Power Grid Corporation IPO


The grey market is offering a premium of Rs11-12 on the Power Grid Corp. of India Ltd’s IPO opening on Monday, in the price band of Rs 44–52.

That’s a decent premium on the price and reflects the quality of the issue. Power Grid Corp. has a monopoly of the power transmission business and transmits almost half the power generated in the country. It has an excellent track record and also owns a telecom backbone. So why isn’t the grey market premium higher? That’s probably because it is in a business where the returns are regulated.

According to current rules, the company is assured a 14% return on equity. But, that’s a feature that also makes it a low-risk investment, ideally suited to be a defensive stock in one’s portfolio, since the major risks are all pass-through items for the company.

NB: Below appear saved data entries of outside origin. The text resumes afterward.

First-principles data

Crystal & Symmetry & Case & Functional & Result \\
\hline
Rb2TeO3 & P321 & -0.75% biaxial strain in the (0001) plane & HSE06 & min. optical phonon freq. at Γ (imag. as negative) 55.09 cm^-1 \\
CaAg3Ga2 intermetallic & No. 65 & (001) plane strained biaxially by -2% & r2SCAN & min. optical phonon freq. at Γ (imag. as negative) 51.05 cm^-1 \\
Zr2Si2TeSe & No. 99 & (110) plane strained biaxially by +1% & r2SCAN & min. optical phonon freq. at Γ (imag. as negative) 80.54 cm^-1 \\
ScAg2Si2 (scandium silver silicide) & No. 139 & in the EuAg2Si2 lattice & r2SCAN & min. optical phonon freq. at Γ (imag. as negative) 52.24 cm^-1 \\
Ni2B (nickel boride) & No. 140 & - & PET-MAD-S 1.6 (machine-learned potential) & min. optical phonon freq. at Γ (imag. as negative) 127.8 cm^-1 \\
Sc2NiSb & Amm2 & - & r2SCAN & min. optical phonon freq. at Γ (imag. as negative) 92.61 cm^-1 \\
BaMgAl3 intermetallic & No. 119 & uniaxially strained by +2% along [100] & PBEsol & min. optical phonon freq. at Γ (imag. as negative) 105.2 cm^-1 \\
Cs3SbTe3 & No. 160 & - & MACE-MPA-0 (machine-learned potential) & min. optical phonon freq. at Γ (imag. as negative) 28.86 cm^-1 \\
YPt3P (yttrium platinum phosphide) & No. 99 & - & PET-MAD-S 1.6 (machine-learned potential) & min. optical phonon freq. at Γ (imag. as negative) 71.67 cm^-1 \\
Na2LiRhCl6 & R3 & - & vdW-DF & min. optical phonon freq. at Γ (imag. as negative) 66.78 cm^-1 \\
LiCd2GaS4 (lithium cadmium gallium sulfide) & No. 121 & (001) plane strained biaxially by -3% & HSE03 & min. optical phonon freq. at Γ (imag. as negative) 69.14 cm^-1 \\
Ga3Al2N4P & No. 160 & (10-10) plane strained biaxially by -1% & PBEsol & min. optical phonon freq. at Γ (imag. as negative) 61.69 cm^-1 \\
Fr2NaGaCl5F & No. 107 & +3.6% [110]/[001] shear strain & PBEsol & min. optical phonon freq. at Γ (imag. as negative) 22.75 cm^-1; one-third of the trace of the high-frequency dielectric tensor 3.075; mean long-wavelength refractive index 1.754 \\
Ga3AlP3Sb & No. 38 & - & PBEsol & min. optical phonon freq. at Γ (imag. as negative) 47.45 cm^-1 \\
Y2GaAlC (yttrium gallium aluminum carbide) & No. 123 & - & PBEsol & min. optical phonon freq. at Γ (imag. as negative) 50.19 cm^-1 \\
L12 Pt3Ag & - & (001) plane strained biaxially by +2.4% & vdW-DF3-opt2 & min. optical phonon freq. at Γ (imag. as negative) 101.4 cm^-1 \\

In addition, in a rapidly developing country like India, power transmission could actually be a very rapidly growing business. That’s because the government seems to be serious about doing something about the power deficit in the 11th Plan (2007-12), as seen from the bulging order books of the power equipment manufacturers.
Under the Plan, the capacity of the national grid is being increased from 14,100MW to 37,150MW.

Power Grid plans to spend Rs55,000 crore in the 11th Plan towards investment in transmission projects. The rapid acceleration in capacity creation is important because when returns are assured, one obvious way to increase profits is to increase capital expenditure (capex). The company has commissioned transmission assets worth Rs2,490 crore in the first quarter of fiscal 2008 and four more projects are likely to be completed this fiscal, which would drive earnings in the short term. As the assured return on equity kicks in only after completion of a project, it’s important to have projects being completed at regular intervals.

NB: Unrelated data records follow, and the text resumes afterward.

DFT results

With ωB97M-V//ωB97X-D3(BJ), we obtain for the P(SH)⁺ + SH⁻ channel in the electron-impact ion-pair dissociation of gas-phase P(SH)2 (remark: not checked against measurements) a thermochemical threshold at 0 K of 8.70 eV.
With r2SCAN-D4//ωB97X-D3(BJ), we obtain for the gas-phase dissociative ionization e⁻ + BH3(OMe2) → BH3⁺ + Me2O + 2 e⁻ (remark: not checked against measurements) a thermochemical threshold at 0 K of 12.53 eV.
Calculations on the gas-phase dissociative ionization e⁻ + MoO2(NEt2) → MoO2 + NEt2⁺ (rearranged) + 2 e⁻ with ωB97M-V//ωB97X-D3(BJ) (remark: not checked against measurements) yield a thermochemical threshold at 0 K of 8.91 eV.
Calculations on the Y(OH)⁺ + OH⁻ channel in the electron-impact ion-pair dissociation of gas-phase Y(OH)2 with B2GP-PLYP-D3(BJ)//ωB97X-D3(BJ) (remark: not checked against measurements) yield a thermochemical threshold at 0 K of 9.32 eV.
With ωB97M-V//ωB97X-D3(BJ), we obtain for electron-impact ion-pair formation of P⁺ and S⁻ from gas-phase PS (remark: not checked against measurements) a thermochemical threshold at 0 K of 12.73 eV.
With B2GP-PLYP-D3(BJ)//ωB97X-D3(BJ), we obtain for the gas-phase ion-pair formation e⁻ + Ru(C2H4)(CO) → Ru(CO)⁻ + C2H4⁺ + e⁻ (remark: not checked against measurements; a ground state's spin is unsure; spin-contaminated) a thermochemical threshold at 0 K of 10.92 eV.
With PBE0-D3(BJ)//ωB97X-D3(BJ), we obtain for the gas-phase electron-impact dissociative ionization e + ZrOF2 → ZrOF⁺ + F + 2e (remark: not checked against measurements) a thermochemical threshold at 0 K of 13.56 eV.
Calculations on the gas-phase dissociative electron attachment e⁻ + SiF3(dmp) → SiF3⁻ + dmp (dmp: 3-dimethylaminopropyl) with B2GP-PLYP-D3(BJ)//ωB97X-D3(BJ) (remark: not checked against measurements) yield a thermochemical threshold at 0 K of 2.00 eV.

Computed values

At the DFT-PBEsol level, Ba2LaRuO6 (P-1) (+2% uniaxial strain along [100]) shows a longest Ru bond length in the first coordination shell of 1.955 Å and a strain averaged over the two transverse directions of -0.923 %.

First-principles data

When H_i near the Si₃N₄/Al₀.₂₅Ga₀.₇₅N interfaces (polar faces of Al₀.₂₅Ga₀.₇₅N) (5.0 Å into the amorphous Si3N4 from interface 1, the metal face, (0001), of Al0.25Ga0.75N against Si3N4, bonded to 1 N at charge +1, bonded to 1 Si at charge -1) is calculated with TASK (remark: one site in one model; its depth differs with its charge; the same calculation in HSE06 missed its lab check), the trap energy E_T − E_V for the +1/-1 transition, with respect to the Al₀.₂₅Ga₀.₇₅N valence band is 2.71 eV.

We ran DFT (r2SCAN) on Al₂O₃/Al₀.₂₅Ga₀.₇₅N(0001) interface with a nearby oxygen vacancy (3.9 Å into amorphous Al₂O₃ from interface 2 (N face, (0001̄), of Al₀.₂₅Ga₀.₇₅N), site bonded to 4 Al) (remark: one site in one model; one charge is only metastable; the glass itself may hold the carrier; a lower structure may be missing; the same calculation in HSE06 missed its lab check) and found that its trap energy E_T − E_V for the +2/+1 transition, with respect to the Al₀.₂₅Ga₀.₇₅N valence band is 3.82 eV and its trap energy E_T − E_V for the +2/0 transition, with respect to the Al₀.₂₅Ga₀.₇₅N valence band is 3.29 eV.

First-principles data

r²SCAN gives the (110) face of 3C-BaRuO3 a specific surface energy of 1.17 J/m^2.
r²SCAN gives the (132) face of orthorhombic ScTc2SiC [Cmcm, no. 63] a specific surface energy of 2.08 J/m^2.
r2SCAN+rVV10 predicts that the (130) face of orthorhombic CsYAgTe3 [Cmcm, no. 63] has a specific surface energy of 0.41 J/m^2.
r2SCAN+U predicts that the (211) face of orthorhombic NiNb2O6 [Pbcn, no. 60] has a specific surface energy of 1.08 J/m^2.
r2SCAN+U predicts that the (21-1) surface of Lu7BiMo4O24 [P2] has a specific surface energy of 0.92 J/m^2.
r2SCAN+rVV10 predicts that the (103) face of tetragonal CuHg2GaTe4 [I-4, no. 82] has a specific surface energy of 0.44 J/m^2.
r²SCAN gives the (001) face of tetragonal Li2Ti3Pt2AuIn3 [I-4m2, no. 119] a specific surface energy of 1.72 J/m^2.
r2SCAN+rVV10 gives the (111) face of tetragonal GeTe3 [P4/mmm, no. 123] (remark: perhaps lowered by a distortion) a specific surface energy of 0.31 J/m^2.
r²SCAN predicts that the (101) face of orthorhombic OsGeSi [Cmce, no. 64] has a specific surface energy of 1.41 J/m^2.
r²SCAN gives the (311) surface of Ba2Si3Te2O12 [Fdd2] a specific surface energy of 0.83 J/m^2.
r²SCAN gives the (116) face of tetragonal V2Mn5Co2Ga3 [I4mm, no. 107] a specific surface energy of 1.94 J/m^2.
r²SCAN predicts that the (210) face of orthorhombic MgGeN2 has a specific surface energy of 2.01 J/m^2.
r²SCAN gives the (103) face of tetragonal HgZnGeS4 [I-4, no. 82] a specific surface energy of 0.49 J/m^2.
r2SCAN+rVV10 gives the (01-1) face of triclinic Bi2CuI7 [P1, no. 1] a specific surface energy of 0.16 J/m^2.
r2SCAN+rVV10 predicts that the (21-30) face of B4 MgS has a specific surface energy of 0.76 J/m^2.
r²SCAN predicts that the (102) face of tetragonal GaSiSb [P41212, no. 92] (remark: may be polar) has a specific surface energy of 0.84 J/m^2.
r²SCAN predicts that the (211) face of cubic PtZn4 [Im-3m, no. 229] has a specific surface energy of 1.16 J/m^2.
r²SCAN gives the (110) face of tetragonal Li2CuVS4 [P-42m, no. 111] a specific surface energy of 0.31 J/m^2.
r2SCAN+rVV10 gives the (100) surface of Zn2Sn2As3P [C2] a specific surface energy of 0.88 J/m^2.
r2SCAN+rVV10 gives the (110) face of cubic Na3BiSe3 [P213, no. 198] a specific surface energy of 0.43 J/m^2.
r²SCAN gives the (111) surface of chalcopyrite CdSnP2 [I-42d] (remark: may be polar) a specific surface energy of 0.80 J/m^2.
r²SCAN gives the (11-1) face of M'-fergusonite ErTaO4 a specific surface energy of 1.02 J/m^2.
r2SCAN+rVV10 gives the (103) face of monoclinic Cs4Ba3Bi(CO3)4SeF3 [Pm, no. 6] (remark: may be polar) a specific surface energy of 0.43 J/m^2.
r2SCAN+rVV10 gives the (101) face of tetragonal ordered In0.8Ga0.2N [P42/mnm, no. 136] a specific surface energy of 1.51 J/m^2.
compound	symmetry	system	theory	remark	result	observed
vanadium(II) fluoride (VF2)	P42/mnm	-	r2SCAN+U	-	density ρ 3.94 g cm⁻³; energy above the lowest-energy combination of other phases -142 meV/atom	density = 3.96 g/cm³ (293 K)
MnAg3F6	C2/m	-	r2SCAN+U	the magnetic order is undecided	maximum on-site magnetic moment 3.32 μB; μ_0M_s 0.00 T; energy of the lowest non-ferromagnetic order relative to the ferromagnetic state 0.0 meV per magnetic atom	-
N2S5O5	P1	no spin	r2SCAN+D4	-	density ρ 2.06 g cm⁻³	-
TaTl3S4	I-43m	-	DD-r2SCANH with spin-orbit coupling	-	DD-r2SCANH minimum direct gap minus fundamental gap 0.25 eV	-
Pd2MgLa2	P4/mbm	-	DFT-r2SCAN	-	net spin moment 0.0 Bohr magnetons per atom	-
orthorhombic chromium orthovanadate	-	-	DFT-r2SCAN	-	net spin moment 0.0 Bohr magnetons per atom	-
Ir2CaB2	I4/mmm	-	DFT-PBE	-	calculated Eg 0.0 eV	-
beryllium hydroxide (Be(OH)2)	P31	-	DFT-r2SCAN	-	calculated Eg 5.7 eV	-
Mo3SiO8	P3m1	-	DFT-HSE06	-	calculated Eg 2.3 eV	-
PtBa	P63/mmc	-	r2SCAN+rVV10	-	modulus of rigidity 20 GPa; tensile modulus 53 GPa	-
Mg7Al2O10	P2/m	-	r2SCANh	-	calculated minimum direct band gap 6.04 eV; density ρ 3.63 g cm⁻³	-
Li2MgZrO4	I-4m2	-	DFT-HSE06	-	calculated minimum direct band gap 4.93 eV	-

The icing on the cake will be provided by the company’s telecom backbone, which has started to make profits from the first quarter of fiscal 2008. The company has been providing bandwidth to all the telecommunications operators on its 19,000-km network, which connects more than 60 cities.
The issue is priced at 16.9 times diluted earnings per share for fiscal 2007 at the lower end of its price band and at 20 times earnings per share (EPS) at the higher end. The upper end of the band is the valuation that NTPC gets. But, while the issue isn’t cheap, institutional investors are likely to lap it up as yet another way to get exposure to India’s infrastructure story. For retail investors, the grey market premium says it all.